#377. More Good Manufacturing NewsPosted on
More Good Manufacturing News
Earlier this month, the Wall Street Journal had a great article about the U.S. manufacturing resurgence. The Great Reversal: Playing the U.S. Manufacturing Boom, by columnist Jack Hough, appeared in the April 7, 2012 edition. Below are some excerpts.In March, manufacturing expanded for the 32nd straight month, and contributed 37,000 of the 120,000 U.S. jobs added, the government reported. That’s partly because of the ongoing recovery from the Great Recession. But the economy is also changing.
Manufacturing’s share of gross domestic product plunged to 11% in 2009 from 26% in 1947, according to the Commerce Department. In 2010, it rose to 11.7%-the biggest yearly gain in more than 50 years.
Three trends suggest America’s “manufacturing renaissance” is just getting started, says Neil Dutta, U.S. economist at Bank of America Merrill Lynch. First, the cost advantages of outsourcing factory work are narrowing. Emerging market wages, while still much lower than U.S. wages, are rising, and high oil prices have made shipping more expensive. That is expanding the range of goods U.S. factories can produce at competitive prices (think sophisticated machines, not toys).

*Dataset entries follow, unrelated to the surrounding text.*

Computed values

* RuAl₂ (I4/mmm), [110] axis strained uniaxially by +1%: GGA-PBEsol R at 589 nm 44.50 %, 589 nm refractive index 4.832, extinction coefficient at 589 nm 0.901, 193 nm refractive index 2.152, extinction coefficient at 193 nm 2.945
* TiWNi2Si2 (P21/m): r²SCAN R at 589 nm 52.33 %, 589 nm refractive index 3.582, extinction coefficient at 589 nm 3.010, 193 nm refractive index 1.897, extinction coefficient at 193 nm 2.021
* TaAg (Pm3̄m): OFR2 R at 589 nm 53.91 %, 589 nm refractive index 2.435, extinction coefficient at 589 nm 3.055, 193 nm refractive index 2.160, extinction coefficient at 193 nm 2.475
* TiRuAl₃ (P3m1): MS-PBEl R at 589 nm 49.66 %, 589 nm refractive index 3.355, extinction coefficient at 589 nm 2.773, 193 nm refractive index 1.517, extinction coefficient at 193 nm 2.466
* Tl₂GeClBr₃ (Immm): r²SCAN R at 589 nm 20.52 %, 589 nm refractive index 2.635, extinction coefficient at 193 nm 1.563, strong-absorption edge at α = 10 × 10⁴ cm⁻¹ 2.457 eV
* YScIn₂N₄ (I4̄m2), lattice parameters set to YScGa₂N₄ values: HSE06+BSE R at 589 nm 22.90 %, 589 nm refractive index 2.836
* In4Al2Sb3As3 (P-4m2): r²SCAN R at 589 nm 37.24 %, 589 nm refractive index 3.945, 193 nm refractive index 0.932, extinction coefficient at 193 nm 2.308
* GeMg₄O₅ (I4/mmm): mBJ (remark: doubtful) R at 589 nm 13.34 %
* SrPd₃Cu₂ (P6/mmm), lattice parameters set to SrPd₃Au₂ values: r²SCAN R at 589 nm 59.03 %, 589 nm refractive index 2.499, extinction coefficient at 589 nm 3.487, 193 nm refractive index 0.948, extinction coefficient at 193 nm 1.319
* MnNiS2 (P-4m2): rev-vdW-DF2 R at 589 nm 42.17 %, 589 nm refractive index 2.802, extinction coefficient at 589 nm 2.219, 193 nm refractive index 1.546, extinction coefficient at 193 nm 1.617
* WMoPd₄ (P4/mmm), strained +1.5% in shear between [001] and [110]: r²SCAN R at 589 nm 62.78 %, 589 nm refractive index 2.380, extinction coefficient at 589 nm 3.762, 193 nm refractive index 1.070, extinction coefficient at 193 nm 2.421
* AuBi₂S₃F (P2₁/m): GGA-PBEsol R at 589 nm 43.73 %, 589 nm refractive index 3.547, 193 nm refractive index 1.240, extinction coefficient at 193 nm 1.954
* 8H-SiC, strained +1.8% in shear between [112̄0] and [11̄00]: G0W0+BSE R at 589 nm 21.08 %, 589 nm refractive index 2.698 [experiment: unstrained SiC (moissanite, P63mc): refractive index 2.69 (single crystal)]
* Hf₄N₂AsS (P6̄m2): r²SCAN R at 589 nm 54.75 %, 589 nm refractive index 3.142, extinction coefficient at 589 nm 3.258, 193 nm refractive index 1.995, extinction coefficient at 193 nm 1.601
* Ga₆P₂AsSb₃ (P3m1): r²SCAN R at 589 nm 37.45 %, 589 nm refractive index 4.109, extinction coefficient at 589 nm 0.422, 193 nm refractive index 1.107, extinction coefficient at 193 nm 2.609
* γ-GeTe (Pnma), at 4 GPa: mBEEF R at 589 nm 79.78 %, 193 nm refractive index 1.909, extinction coefficient at 193 nm 1.831 [experiment: GeTe (distorted rock-salt, R3m) at ambient pressure: refractive index 6 (electronic part, low-frequency (long-wavelength) limit)]
* YO₂ (I4₁/amd): GGA-PBEsol R at 589 nm 36.04 %, 589 nm refractive index 1.015, extinction coefficient at 589 nm 1.512, 193 nm refractive index 2.186, extinction coefficient at 193 nm 0.104
* GaSb3S3Te3 (Pm), -0.5% uniaxial strain along [010]: rev-vdW-DF2 R at 589 nm 59.39 %, 589 nm refractive index 4.430, extinction coefficient at 589 nm 3.761, 193 nm refractive index 1.306, extinction coefficient at 193 nm 1.678
* ZrFeGa₅ (P4/mmm): revTPSS R at 589 nm 48.81 %, 589 nm refractive index 4.082, extinction coefficient at 589 nm 2.464, 193 nm refractive index 1.260, extinction coefficient at 193 nm 2.909
* TaFeGa₅ (P4/mmm): r²SCAN R at 589 nm 50.36 %, 589 nm refractive index 3.412, extinction coefficient at 589 nm 2.834, 193 nm refractive index 1.578, extinction coefficient at 193 nm 3.223
* NiBi₂O₆ (Pnnm): r²SCAN R at 589 nm 20.49 %, 589 nm refractive index 2.301, extinction coefficient at 589 nm 0.824, 193 nm refractive index 1.571, extinction coefficient at 193 nm 0.965
* Al2NP (R3m), +1.6% biaxial strain in the (10-10) plane: rev-vdW-DF2 R at 589 nm 24.61 %, 589 nm refractive index 2.960, extinction coefficient at 589 nm 0.156, 193 nm refractive index 2.173, extinction coefficient at 193 nm 2.215
* Ta₂VO₆ (P4₂/mnm), +3% (001) biaxial strain: GGA-PBEsol (remark: not the ground state) R at 589 nm 11.81 %, 589 nm refractive index 1.753, 193 nm refractive index 1.972
* Ti₄NbGa₃ (I4/mmm): r²SCAN R at 589 nm 55.48 %, 589 nm refractive index 3.731, extinction coefficient at 589 nm 3.337, 193 nm refractive index 1.361, extinction coefficient at 193 nm 2.471
* NiAs-type ScTe (P63/mmc), -0.5% biaxial strain in the (10-10) plane: r²SCAN R at 589 nm 21.31 %, 589 nm refractive index 1.807, extinction coefficient at 589 nm 1.143, 193 nm refractive index 1.964, extinction coefficient at 193 nm 2.295
* NaLiRu2O6 (C2): GGA-PBEsol R at 589 nm 20.31 %, 589 nm refractive index 2.212, extinction coefficient at 589 nm 0.887, 193 nm refractive index 2.210, extinction coefficient at 193 nm 1.908
* Ti₅TaSiC₃ (P3m1): MN15-L R at 589 nm 51.62 %, 589 nm refractive index 3.070, extinction coefficient at 589 nm 2.969, 193 nm refractive index 1.685, extinction coefficient at 193 nm 1.978
* SrO₄ (C2/c), strained +3.6% in shear between [100] and [010]: LAK R at 589 nm 88.69 %, 589 nm refractive index 0.038, extinction coefficient at 589 nm 0.524, 193 nm refractive index 1.582, extinction coefficient at 193 nm 0.274
* TiW₂Mn (P4/nmm), +2.4% (001) biaxial strain: DFT-LDA R at 589 nm 61.97 %, 589 nm refractive index 4.152, extinction coefficient at 589 nm 4.138, 193 nm refractive index 0.882, extinction coefficient at 193 nm 2.854
* RbCuGaF₆ (P312): r²SCAN R at 589 nm 3.259 %, 589 nm refractive index 1.440, extinction coefficient at 589 nm 0.016, 193 nm refractive index 1.441, extinction coefficient at 193 nm 0.015
* TiAsSe₄ (P2/m): r2SCAN+D3(BJ) R at 589 nm 35.98 %, 589 nm refractive index 2.924, extinction coefficient at 589 nm 1.695, 193 nm refractive index 0.686, extinction coefficient at 193 nm 2.155
* V₂Ga (Cmcm): r²SCAN (remark: doubtful: the cells may differ in a second way, such as a distortion that only some of them made, so their differences needn't come from the stated change) R at 589 nm 56.04 %, 589 nm refractive index 4.030, 193 nm refractive index 1.905, extinction coefficient at 193 nm 2.432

Second, a weakening dollar makes U.S. goods more attractive to foreign buyers. The dollar has fallen by nearly one-third over the past decade against a basket of currencies including the euro, British pound and yen.

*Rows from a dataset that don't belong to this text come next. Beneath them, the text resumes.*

gaseous AlMe3(PMe3), name: trimethyl(trimethylphosphine)aluminium by ωB97M-V without VV10//ωB97X-D3(BJ) -> permanent electric dipole moment 5.24 D
gaseous SiOCl2, name: dichlorooxosilicon by ωB97M-V without VV10//ωB97X-D3(BJ) -> permanent electric dipole moment 3.27 D
Mg + Ca system (two neutral atoms in free space), lowest state identified, negative values mean the calcium end is negative by scalar-relativistic r2SCAN -> dipole moment at a separation of 0.4 Å 0.15 D, dipole moment at a separation of 0.45 Å -0.37 D, dipole moment at a separation of 0.5 Å -0.54 D, dipole moment at a separation of 0.6 Å 2.97 D, dipole moment at a separation of 0.7 Å 3.35 D, dipole moment at a separation of 0.8 Å 3.23 D
gaseous Se(SH)2 by PBE0-D3(BJ) -> total dipole moment 0.04 D, HOMO eigenvalue -7.25 eV, calculated HOMO-LUMO energy gap 5.51 eV, ZPVE 51.5 kJ/mol, molar entropy under standard conditions of pressure, 298 K 313 J/(mol K), strongest infrared absorption peak, harmonic wavenumber 385 cm-1
gaseous Ge(iPr-fmd)2, iPr-fmd: N,N'-diisopropylformamidinato by PBE0-D3(BJ) -> total dipole moment 2.14 D, HOMO eigenvalue -5.75 eV, calculated HOMO-LUMO energy gap 5.49 eV, ZPVE 1137.2 kJ/mol, molar entropy under standard conditions of pressure, 298 K 691 J/(mol K), strongest infrared absorption peak, harmonic wavenumber 1670 cm-1
gaseous La(OiPr)3 by PBE0-D3(BJ) -> total dipole moment 3.05 D, HOMO eigenvalue -6.96 eV, calculated HOMO-LUMO energy gap 5.81 eV, ZPVE 764.3 kJ/mol, molar entropy under standard conditions of pressure, 298 K 627 J/(mol K), strongest infrared absorption peak, harmonic wavenumber 1018 cm-1
gaseous SiMeI2, name: diiodo(methyl)silicon by ωB97M-V without VV10//ωB97X-D3(BJ) -> permanent electric dipole moment 1.74 D
Ge + Br system (two neutral atoms in free space), lowest state identified, negative values mean the bromine end is negative by scalar-relativistic r2SCAN -> dipole moment at a separation of 0.25 Å -0.50 D, dipole moment at a separation of 0.3 Å 3.37 D, dipole moment at a separation of 0.35 Å 3.00 D, dipole moment at a separation of 0.4 Å 2.38 D, dipole moment at a separation of 0.45 Å 1.42 D, dipole moment at a separation of 0.5 Å 0.87 D
Zn + W system (two neutral atoms in free space), lowest state identified, negative values mean the tungsten end is negative by scalar-relativistic r2SCAN -> dipole moment at a separation of 0.8 Å 3.43 D, dipole moment at a separation of 0.9 Å 3.46 D, dipole moment at a separation of 1 Å 4.24 D, dipole moment at a separation of 1.1 Å 4.29 D, dipole moment at a separation of 1.2 Å 3.85 D, dipole moment at a separation of 1.3 Å 2.62 D
gaseous CF2Cl2 by PBE0-D3(BJ) -> total dipole moment 0.43 D, HOMO eigenvalue -9.46 eV, calculated HOMO-LUMO energy gap 8.53 eV, ZPVE 34.7 kJ/mol, molar entropy under standard conditions of pressure, 298 K 301 J/(mol K), strongest infrared absorption peak, harmonic wavenumber 902 cm-1
C + I system (two neutral atoms in free space), lowest state identified, negative values mean the iodine end is negative by scalar-relativistic r2SCAN -> dipole moment at a separation of 0.2 Å -2.09 D, dipole moment at a separation of 0.25 Å -2.37 D, dipole moment at a separation of 0.3 Å -2.79 D, dipole moment at a separation of 0.35 Å -3.72 D, dipole moment at a separation of 0.4 Å 2.68 D, dipole moment at a separation of 0.45 Å 2.60 D
gaseous ReCp(CO)2(thf), thf: tetrahydrofuran by PBE0-D3(BJ) -> total dipole moment 6.05 D, HOMO eigenvalue -5.37 eV, calculated HOMO-LUMO energy gap 4.79 eV, ZPVE 581.4 kJ/mol, molar entropy under standard conditions of pressure, 298 K 524 J/(mol K), strongest infrared absorption peak, harmonic wavenumber 1968 cm-1
gaseous InMe2(tBu) by PBE0-D3(BJ) -> total dipole moment 0.13 D, HOMO eigenvalue -6.16 eV, calculated HOMO-LUMO energy gap 5.23 eV, ZPVE 499.1 kJ/mol, molar entropy under standard conditions of pressure, 298 K 479 J/(mol K), strongest infrared absorption peak, harmonic wavenumber 2983 cm-1
Cl + Ir system (two neutral atoms in free space), lowest state identified, negative values mean the iridium end is negative by scalar-relativistic r2SCAN -> dipole moment at a separation of 0.7 Å 1.39 D, dipole moment at a separation of 0.8 Å 3.41 D, dipole moment at a separation of 0.9 Å 0.03 D, dipole moment at a separation of 1 Å -0.72 D, dipole moment at a separation of 1.1 Å 0.22 D, dipole moment at a separation of 1.2 Å 0.65 D
gaseous Al2(NMe2)4(Me)2, from the crystal with space group P21/c, 4 formula units per primitive cell, hypothetical packing copied from the Ga analogue, an ordered model of a disordered crystal by rev-vdW-DF2 -> dipole moment magnitude 0.42 D, mean distance between bonded aluminum and nitrogen atoms 1.930 Å, mean distance between bonded aluminum and carbon atoms 1.974 Å
gaseous SnCl3(O2CH) by PBE0-D3(BJ) -> total dipole moment 2.75 D, HOMO eigenvalue -9.34 eV, calculated HOMO-LUMO energy gap 6.48 eV, ZPVE 72.9 kJ/mol, molar entropy under standard conditions of pressure, 298 K 414 J/(mol K), strongest infrared absorption peak, harmonic wavenumber 1647 cm-1
gaseous SiF2ClBr, name: bromochlorodifluorosilane by ωB97M-V without VV10//ωB97X-D3(BJ) -> permanent electric dipole moment 0.80 D, electronic contribution to the mean static polarizability 8.41 Å³
gaseous InMe3(NCMe), name: (acetonitrile)trimethylindium by ωB97M-V without VV10//ωB97X-D3(BJ) -> permanent electric dipole moment 6.87 D
Ga + W system (two neutral atoms in free space), lowest state identified, negative values mean the tungsten end is negative by scalar-relativistic r2SCAN -> dipole moment at a separation of 1.4 Å 2.43 D, dipole moment at a separation of 1.5 Å 2.15 D, dipole moment at a separation of 1.6 Å 1.82 D, dipole moment at a separation of 1.8 Å 1.08 D, dipole moment at a separation of 2 Å 1.28 D, dipole moment at a separation of 2.2 Å 1.35 D
an isolated pair of neutral As and Au atoms, lowest electronic state found, positive if the Au end is positive by scalar-relativistic r2SCAN -> dipole moment at a separation of 0.8 Å -1.56 D, dipole moment at a separation of 0.9 Å -0.37 D, dipole moment at a separation of 1 Å -1.11 D, dipole moment at a separation of 1.1 Å -1.23 D, dipole moment at a separation of 1.2 Å -0.54 D, dipole moment at a separation of 1.3 Å -0.01 D
gaseous AsF5, from the crystal with space group P63/mmc, 2 formula units per primitive cell by rev-vdW-DF2 -> dipole moment magnitude 0.00 D, lowest harmonic vibrational wavenumber 113 cm-1, mean distance between bonded arsenic and fluorine atoms 1.728 Å
gaseous Hf(OMe)4(SMe2) by PBE0-D3(BJ) -> total dipole moment 1.75 D, HOMO eigenvalue -6.85 eV, calculated HOMO-LUMO energy gap 6.60 eV, ZPVE 635.8 kJ/mol, molar entropy under standard conditions of pressure, 298 K 665 J/(mol K), strongest infrared absorption peak, harmonic wavenumber 1220 cm-1
gaseous [GaMe2(OtBu)]2 by PBE0-D3(BJ) -> total dipole moment 0.04 D, HOMO eigenvalue -6.77 eV, calculated HOMO-LUMO energy gap 6.44 eV, ZPVE 1043.7 kJ/mol, molar entropy under standard conditions of pressure, 298 K 693 J/(mol K), strongest infrared absorption peak, harmonic wavenumber 1223 cm-1
gaseous W(CH3N(CH3)NH)Cl5 by ωB97X-D3(BJ) -> magnitude of the dipole moment 8.76 D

Third, energy production is booming in the U.S., and domestic natural-gas prices have recently plunged. That gives an edge to U.S. producers of fabricated steel, transportation equipment, machinery and chemicals, which use natural gas extensively, according to a recent report from Citigroup.
Of course, a sudden rise in the dollar or a spike in natural-gas prices or wages could slow U.S. manufacturing gains. But for now, at least, that scenario appears unlikely. Wall Street expects earnings for the S&P 500 industrial sector to rise 13% this year, versus 9% for the broader index.
U.S. Steel and Nucor are the largest U.S. steelmakers, and analysts say both can reduce their domestic production costs by switching from coal to natural gas where possible.
When it comes to U.S. manufacturing, says Kristina Hooper, head of portfolio strategies at Allianz Global Investors, “It’s time to stop looking in the rearview mirror and start looking ahead.”